Something special happened when Mary arrived. We don’t know Mary’s exact words of greeting, and they may have been as simple, as “Good morning!” But whatever the content, the sound of her voice was not just heard by Elizabeth, but set off a response in Elizabeth’s baby, the one to be named John. The Scripture says, “When Elizabeth heard Mary’s greeting, the baby in her womb leaped.”

At that moment, I can hear Elizabeth laugh, and say to Mary, “I guess you heard I’m having a baby! When you walked in, he just jumped! Ouch! I felt that! Sort of poked me right in the middle. He’s definitely alive in there, and sure as the sun rises in the east, I’m having a baby. What I’m not sure about is that I’m ready for this, but…it’s happening! Can’t wait to see the little guy. Did I tell you: The angel Gabriel gave us both the ‘gender reveal’ and ‘the naming’ all in one go? Ready or not, here we come!” 

In the womb of Elizabeth is yet another testimony of the birth of the Christ child. Mary is not just any visitor to this town in the hill country of Judah. Without fanfare or parade, she walks into town as the mother of the child who would change the world.

The text doesn’t say how she knew where Elizabeth’s house was; I assume she had been there before at least a time or two.

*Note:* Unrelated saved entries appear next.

alpha-BeCl2 (uniaxial [001] strain of +1.5%) was studied in r2SCAN+D3(BJ), where its cell length a equals 5.151 Å, its b equals 9.622 Å, its c lattice constant equals 5.279 Å, its mass per unit volume equals 2.029 g/cm3, its average nearest-neighbor distance equals 2.031 Å and its min. Be–1NN distance equals 2.031 Å. Experiment gives BeCl2 (Ibam) a = 5.285, b = 9.807, c = 5.227 Å (diffraction, on the paper's own axes). Experiment gives unstrained BeCl2 (orthorhombic, Ibam) a density of 1.9 g/cm³ (298 K).
Within r²SCAN, pyrite-type RuS2 in Pa-3 (at 6 GPa) is found to have a cell length a of 5.575 Å, a mass per unit volume of 6.333 g/cm3, an average nearest-neighbor distance of 2.222 Å, a min. Ru–1NN distance of 2.336 Å, a maximum first-shell Ru–neighbour separation r_max of 2.336 Å and a ΔV/V0 of -3.013 %. As measured, RuS2 (C2 (pyrite type), Pa-3) at ambient pressure has a = 5.57 Å. As measured, RuS2 (laurite, Pa-3) at ambient pressure has a density of 6.23 g/cm³ (calculated from X-ray cell).
orthorhombic AlVAs2I2 in Amm2, no. 38 (uniaxial [100] strain of -1.5%) was studied in PBE+D3(BJ), where its cell length a equals 12.01 Å, its b equals 3.840 Å, its c lattice constant equals 6.441 Å, its mass per unit volume equals 5.386 g/cm3, its average nearest-neighbor distance equals 2.672 Å and its min. Al–1NN distance equals 2.547 Å.
orthorhombic Ti2S3O in Amm2, no. 38 (uniaxial [010] strain of +0.8%) was studied in GGA-PBEsol, where its cell length a equals 3.242 Å, its b equals 8.312 Å, its c lattice constant equals 7.247 Å, its mass per unit volume equals 3.536 g/cm3, its average nearest-neighbor distance equals 2.166 Å and its min. O–1NN distance equals 1.926 Å.
monoclinic CoNi3Si8 in C2/m, no. 12 (uniaxial [010] strain of +1%) was studied in GGA-PBEsol, where its cell length a equals 12.55 Å, its b equals 3.830 Å, its c lattice constant equals 6.520 Å, its mass per unit volume equals 4.953 g/cm3, its average nearest-neighbor distance equals 2.302 Å and its min. Si–1NN distance equals 2.288 Å.
orthorhombic ordered Ge0.25Si0.75O2 in Pmmm, no. 47 was studied in GGA-PBEsol, where its cell length a equals 2.734 Å, its b equals 6.004 Å, its c lattice constant equals 6.033 Å, its mass per unit volume equals 4.778 g/cm3, its average nearest-neighbor distance equals 1.787 Å and its min. O–1NN distance equals 1.770 Å.
monoclinic KLuAg8Sb4 in C2/m, no. 12 was studied in GGA-PBE, where its cell length a equals 16.88 Å, its b equals 4.596 Å, its c lattice constant equals 8.564 Å, its mass per unit volume equals 8.120 g/cm3, its average nearest-neighbor distance equals 2.896 Å and its lattice parameter β (conventional cell) equals 105.6 °.
Within GGA-PBEsol, Ba3Mn2O8 in R-3m (+0.5% uniaxial strain along [0001]) is found to have a cell length a of 5.649 Å, a c lattice constant of 21.35 Å, a mass per unit volume of 5.486 g/cm3, an average nearest-neighbor distance of 1.908 Å, a min. Mn–1NN distance of 1.676 Å and a maximum first-shell Mn–neighbour separation r_max of 1.698 Å. Experimentally, unstrained Ba3Mn2O8 (R-3m) has a density of 5.25 g/cm³. Experimentally, unstrained Ba3Mn2O8 (R-3m) has a = 5.711, c = 21.444 Å (295 K, diffraction).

Simulation summary

Calculations on a Ga atom (bonded to 4 O at 1.86 to 1.88 Å) in amorphous form of Ga₂O₃ (defect-free quenched configuration #2) with r2SCAN with semicore states (remark: such values missed their lab check; a learned potential made the glass) yield a quadrupole coupling C_Q of ⁷¹Ga of 6.1 MHz.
First-principles data

compound; space group; functional; ΔH_f [eV/atom]; experiment
Al3O4F; Cc; r2SCAN meta-GGA; -3.33; -
o-diphosphorus pentoxide; -; r²SCAN+rVV10; -2.15; formation enthalpy -3096 kJ/mol for P4O10, or -2.292 eV/atom (orthorhombic, 298 K)
rubidium germanium chloride (RbGeCl3); No. 221; r²SCAN+rVV10; -1.52; -
LiNbO3-type manganese titanate; -; r²SCAN+U+rVV10; -2.81; MnTiO3 (hexagonal, R-3): formation enthalpy -1359 kJ/mol (298 K)
MnCrF6; No. 139; r2SCAN meta-GGA; -2.92; -
KAlICl3; Pnma; r2SCAN meta-GGA; -1.81; -
molybdenum disulphide (MoS2); No. 44; DFT (PBE); -0.66; MoS2 (P63/mmc): formation enthalpy -65.8 kcal/mol (298 K, crystalline, fluorine bomb calorimetry)
LiCuGe; P-4m2; r2SCAN meta-GGA; -0.22; -
ordered K0.5Na0.5MnO2; No. 6; r²SCAN+U; -1.96; -
Cu2WO4; Fmm2; r²SCANh; -1.51; -
RbMnCl3; Pm-3m; HSE06 hybrid DFT; -1.84; RbMnCl3 (hexagonal, hexagonal BaTiO3 type, P63/mmc): formation enthalpy -224.7 kcal/mol (298 K, solution calorimetry)
Hf7Ni6Sn7; No. 38; DFT (PBE); -0.55; -
Y2MgCu2; P4/mbm; r2SCAN meta-GGA; -0.23; -
LiPbH3; No. 221; r2SCAN meta-GGA; 0.17; -
SrAlPbH; No. 156; r2SCAN meta-GGA; -0.46; -
V3MoC4; No. 221; DFT (PBE); -0.28; -
V5GaAl2; No. 25; DFT (PBE); -0.18; -
Co2VO4; I41/amd; r²SCAN+U+rVV10; -1.74; -
cadmium telluride (CdTe); No. 223; r²SCAN+rVV10; -0.36; CdTe (zincblende, F-43m): formation enthalpy -22.1 kcal/mol
LuCuMo2O8; No. 2; r2SCAN meta-GGA; -2.30; -
GdBiThO2; No. 63; r2SCAN meta-GGA; -2.92; -
CeNi2Al5; No. 71; r2SCAN meta-GGA; -0.62; -
Ra2CrWO6; I4/mmm; r²SCAN+U+rVV10; -2.68; -
NaLa2Ni2N3; No. 139; r2SCAN meta-GGA; -0.80; -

MACE-MPA-0 (machine-learned potential) gives the neutral point defect V_Cl in Cs2SnCl2I2 (space group No. 139) (35-atom cell, μ_i = μ_i(pure element)) an E_form of 2.48 eV.
r²SCAN predicts that a neutral O interstitial in CaZrTi2O7 (space group C2) (33-atom cell, from the pure elements) has an E_form of 0.67 eV.
r²SCAN gives a neutral C vacancy in Ta2CN (space group P-6m2) (36-atom cell, from the pure elements) an E_form of 2.01 eV.
HSE predicts that the neutral point defect Nb_i in Y6TaNbO14 (space group No. 12) (44-atom cell, μ_i = μ_i(pure element)) has an E_form of 3.19 eV.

According to r²SCAN, Ba$_2$Sr$_2$Ga$_3$ intermetallic (No. 12) has a plasma frequency of 2.84 eV, an RMS Fermi velocity of 4.38 ×10⁵ m/s, a bulk resistivity × electron mean free path of 28.9 ×10⁻¹⁶ Ω m², a min. plasma freq. of 1.55 eV, a maximum plasma frequency of 4.08 eV and a resistivity–mean free path product along the best axis of 14.7 ×10⁻¹⁶ Ω m². According to r²SCAN, MgAlCrS4 (Imma) has an Al–S nearest-neighbor distance of 2.24 Å, a Cr–S nearest-neighbor distance of 2.42 Å and a Mg–S nearest-neighbor distance of 2.50 Å. At the r2SCAN+rVV10 level, RbK2InSb2 (Ibam) shows an In–Sb nearest-neighbor distance of 2.91 Å, a K–Sb nearest-neighbor distance of 3.48 Å and a Rb–Sb nearest-neighbor distance of 3.66 Å. At the r²SCAN level, YPdSn3 (I4mm) shows a Fermi-level density of states g(E$_F$) in the presence of SOC of 0.27 per eV per atom. According to r²SCAN, the scandium iron boride ScFe$_2$B$_2$ (No. 139) has a V$_{zz}$(Sc) of -2.50 ×10²¹ V/m², an EFG asymmetry parameter η at the Sc site of 0.00, a Sc NQCC (absolute value) of 13.3 MHz, a highest Sc NQR frequency of 2.84 MHz, a V$_{zz}$(Fe) of -0.73 ×10²¹ V/m² and an EFG asymmetry parameter η at the Fe site of 0.00. According to r2SCAN+rVV10, AgCuPSe$_4$ (No. 82) has a calculated band gap E$_g$ of 0.00 eV. At the r²SCAN level, Ag$_8$InGa$_2$ intermetallic (No. 12) shows an elastic constant C$_{44}$ of 41.8 GPa, an elastic constant C$_{55}$ of 11.6 GPa, an elastic constant C$_{66}$ of 38.8 GPa, an elastic constant C$_{15}$ of -7.7 GPa, an elastic constant C$_{25}$ of -2.1 GPa and an elastic constant C$_{35}$ of 9.2 GPa. According to HSE06, La2NiPt3Sb4 (P-4m2) has a calculated E$_{gap}$ with SO coupling of 0.00 eV.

| Crystal | Symmetry | Method | Result |
|---|---|---|---|
| Ce$_2$HfVN$_5$ | Cmc2$_1$ | r²SCAN | V quadrupolar coupling magnitude 5.61 MHz; max. NQR freq. (V) 1.12 MHz |
| C$_7$H$_{10}$ClN$_3$O$_3$S | P$\bar{1}$ | r2SCAN+rVV10 | Cl quadrupolar coupling magnitude 70.7 MHz; max. NQR freq. (Cl) 35.5 MHz |
| Cs$_3$RbAu$_6$S$_5$ | P31m | r2SCAN+rVV10 | Rb quadrupolar coupling magnitude 12.6 MHz; max. NQR freq. (Rb) 6.30 MHz |
| In$_7$Ga$_2$Bi$_2$ | C2/m | r²SCAN | Bi quadrupolar coupling magnitude 198 MHz; max. NQR freq. (Bi) 33.0 MHz |
| ZrNbMo$_2$ | P4/mmm | r²SCAN | Nb quadrupolar coupling magnitude 6.28 MHz; max. NQR freq. (Nb) 1.05 MHz; electric field gradient V$_{zz}$ at Mo 0.96 ×10²¹ V/m²; EFG asymmetry parameter η at the Mo site 0.00; Mo quadrupolar coupling magnitude 0.511 MHz; max. NQR freq. (Mo) 0.153 MHz |
| CuMg30ZnO32 | P4/mmm | r2SCAN+U | Zn quadrupolar coupling magnitude 12.6 MHz; max. NQR freq. (Zn) 3.79 MHz |
| Rb$_2$Ba$_6$Sb$_5$HO | I4/mcm | r2SCAN+rVV10 | O quadrupolar coupling magnitude 0.264 MHz; max. NQR freq. (O) 0.079 MHz; electric field gradient V$_{zz}$ at H 0.27 ×10²¹ V/m²; EFG asymmetry parameter η at the H site 0.00; H quadrupolar coupling magnitude 0.018 MHz; max. NQR freq. (H) 0.014 MHz |
| Pt$_5$InAs | P4/mmm | r²SCAN | As quadrupolar coupling magnitude 19.0 MHz; max. NQR freq. (As) 9.50 MHz |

Computed values

Calculations on orthorhombic ZnGaF₅ (zinc gallium fluoride) (space group Immm) (+1.5% uniaxial strain parallel to [100]) with GLLB-SC yield a calculated energy band gap of 7.32 eV.

Calculations on monoclinic Mo₂Re₂S₅TeSe₂ (space group Pm) (+1.5% strain along [100], no Poisson relaxation) with rVV10 yield a calculated energy band gap of 0.00 eV.

With LDA, we obtain for Li3SeH (space group Pm-3m) a calculated energy band gap of 3.56 eV.

Calculations on triclinic Fe₂As₂N₃Br₃ (space group P1) with evGW0@r2SCAN yield a calculated energy band gap of 1.20 eV.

DFT results

| Crystal | Symmetry | Method | Result | expt. |
|---|---|---|---|---|
| ZrTa5C2 | No. 123 | DFT-r2SCAN | mass per unit volume 13.51 g/cm3; decomposition energy (negative if stable) 174 meV per atom; cohesive energy per atom 7.95 eV atom⁻¹; N(EF) 0.55 per eV per atom | - |
| BiGaO3 | No. 29 | r²SCAN+U+rVV10 | mass per unit volume 7.96 g/cm3 | - |
| LaF | No. 139 | DFT-r2SCAN | mass per unit volume 6.23 g/cm3; decomposition energy (negative if stable) 208 meV per atom; cohesive energy per atom 5.20 eV atom⁻¹; N(EF) 0.24 per eV per atom | - |
| W3B | R-3c | DFT-r2SCAN | mass per unit volume 16.87 g/cm3; decomposition energy (negative if stable) 312 meV per atom; cohesive energy per atom 7.41 eV atom⁻¹; N(EF) 0.60 per eV per atom | - |
| Y5Si2 | No. 1 | DFT-r2SCAN | mass per unit volume 4.38 g/cm3; decomposition energy (negative if stable) 59 meV per atom; cohesive energy per atom 4.82 eV atom⁻¹; N(EF) 0.57 per eV per atom | - |
| RaI2 | No. 225 | DFT-r2SCAN | mass per unit volume 5.19 g/cm3; decomposition energy (negative if stable) 8 meV per atom; cohesive energy per atom 3.38 eV atom⁻¹ | RaI2 (BaI2 type, orthorhombic, Pnma): density = 5.83 g/cm³ (X-ray diffraction) |
| As | R-3m | r²SCAN+rVV10 | mass per unit volume 5.24 g/cm3; decomposition energy (negative if stable) 7 meV per atom; cohesive energy per atom 3.05 eV atom⁻¹; N(EF) 0.12 per eV per atom | As (gray, R-3m): density = 5.78 g/cm³ (298 K) |
| Cr3Fe3Ge2C | No. 38 | DFT-r2SCAN | mass per unit volume 7.44 g/cm3; cohesive energy per atom 4.29 eV atom⁻¹; N(EF) 0.606 per eV per atom | - |
| MgZr2SnO6 | Pc | r²SCAN+rVV10 | mass per unit volume 5.68 g/cm3; decomposition energy (negative if stable) 70 meV per atom; cohesive energy per atom 6.54 eV atom⁻¹ | - |
| PtSc2S4 | No. 2 | r²SCAN+rVV10 | mass per unit volume 4.85 g/cm3; decomposition energy (negative if stable) 68 meV per atom; cohesive energy per atom 5.50 eV atom⁻¹ | - |
| eta-Ti4Cu2O | - | DFT-r2SCAN | mass per unit volume 6.02 g/cm3; decomposition energy (negative if stable) -37 meV per atom; cohesive energy per atom 5.17 eV atom⁻¹; N(EF) 0.57 per eV per atom | - |
| AgSbTe | No. 164 | r²SCAN+rVV10 | mass per unit volume 7.08 g/cm3; decomposition energy (negative if stable) 37 meV per atom; cohesive energy per atom 2.86 eV atom⁻¹; N(EF) 0.03 per eV per atom | - |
With DFT (r2SCAN), we obtain for tetragonal CsReO4 in I41/a a net moment of 0.0 μB/atom. With DFT (r2SCAN), we obtain for Cr4GeSe8 in F-43m a share of the positive part of the expansion at 300 K that modes with a negative Grüneisen parameter cancel, by r2SCAN of 0.00 % and a mean linear thermal expansion at 300 K in the full quasi-harmonic approximation by r2SCAN of 11.5 10⁻⁶/K. With DFT (r2SCAN), we obtain for CaAu6Bi2 in P3m1 a density of 14.14 g/cm³, an energy above competing phases of 28 meV/atom, a cohesive energy of 3.29 eV/atom and a states at Fermi level of 0.29 per eV per atom. Calculations on Mg2SnGeN4 in I-42m (temperature: 300, mass of: Ge, mass: 28.1) with Boltzmann equation in r²SCAN, with Ge's mass set to 28.1 yield a mean lattice thermal conductivity at 300 K by the Boltzmann equation in r2SCAN, with one element's mass changed of 53.06 W/(m K), a lattice thermal conductivity in its best direction at 300 K by the Boltzmann equation in r2SCAN, with one element's mass changed of 56.71 W/(m K), a lattice thermal conductivity in its worst direction at 300 K by the Boltzmann equation in r2SCAN, with one element's mass changed of 45.77 W/(m K), a ratio of the best direction's lattice thermal conductivity to the worst's at 300 K by the Boltzmann equation in r2SCAN, with one element's mass changed of 1.24, a mean lattice thermal conductivity with one isotope of each element at 300 K by the Boltzmann equation in r2SCAN, with one element's mass changed of 59.52 W/(m K) and a mean width of the phonons, as a share of their frequency, at 300 K by the Boltzmann equation in r2SCAN, with one element's mass changed of 0.35 %.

If that’s not how it happened, then a question to a passerby solved the location issue. A quick rap on the door, and in the youngster went to the happy old lady who thought her hope of such days of birthing a baby were long gone. And when Mary arrived, the one who would be known as John the Baptist couldn’t keep still in her presence. Even though he had not yet made his grand entrance outside the womb, he was responding with a leap in the amniotic fluid! This leaping baby would later introduce to any and all who would listen, “the Lamb of God, who takes away the sin of the world!” The mother of that Lamb had just entered the room, and Elizabeth’s baby was reflexively bouncing.

Hard to believe? With all the supernatural activity surrounding the Advent of the Christ Child, we shouldn’t be surprised. Something special is happening on so many different levels, to so many different people, it’s hard to keep up. No modern writer for TV could invent this kind of story line with all of these characters, plot twists, turns and unexpected surprises. And if they tried, theirs would, in the end, still be fiction. But this story is true. From start to finish, as hard as it may be to get our heads around.

Things are adding up quickly: Elizabeth’s birth of a baby boy will be something to behold. But Mary’s, even more so.

“Father, thank you for yet another witness of the coming of the Christ child, this time through the leaping of John the Baptist in Elizabeth’s womb. We are in awe at how you put this story together! Erase all doubt from our hearts that you were in fact the one who orchestrated these events from start to finish to present Jesus to the world.”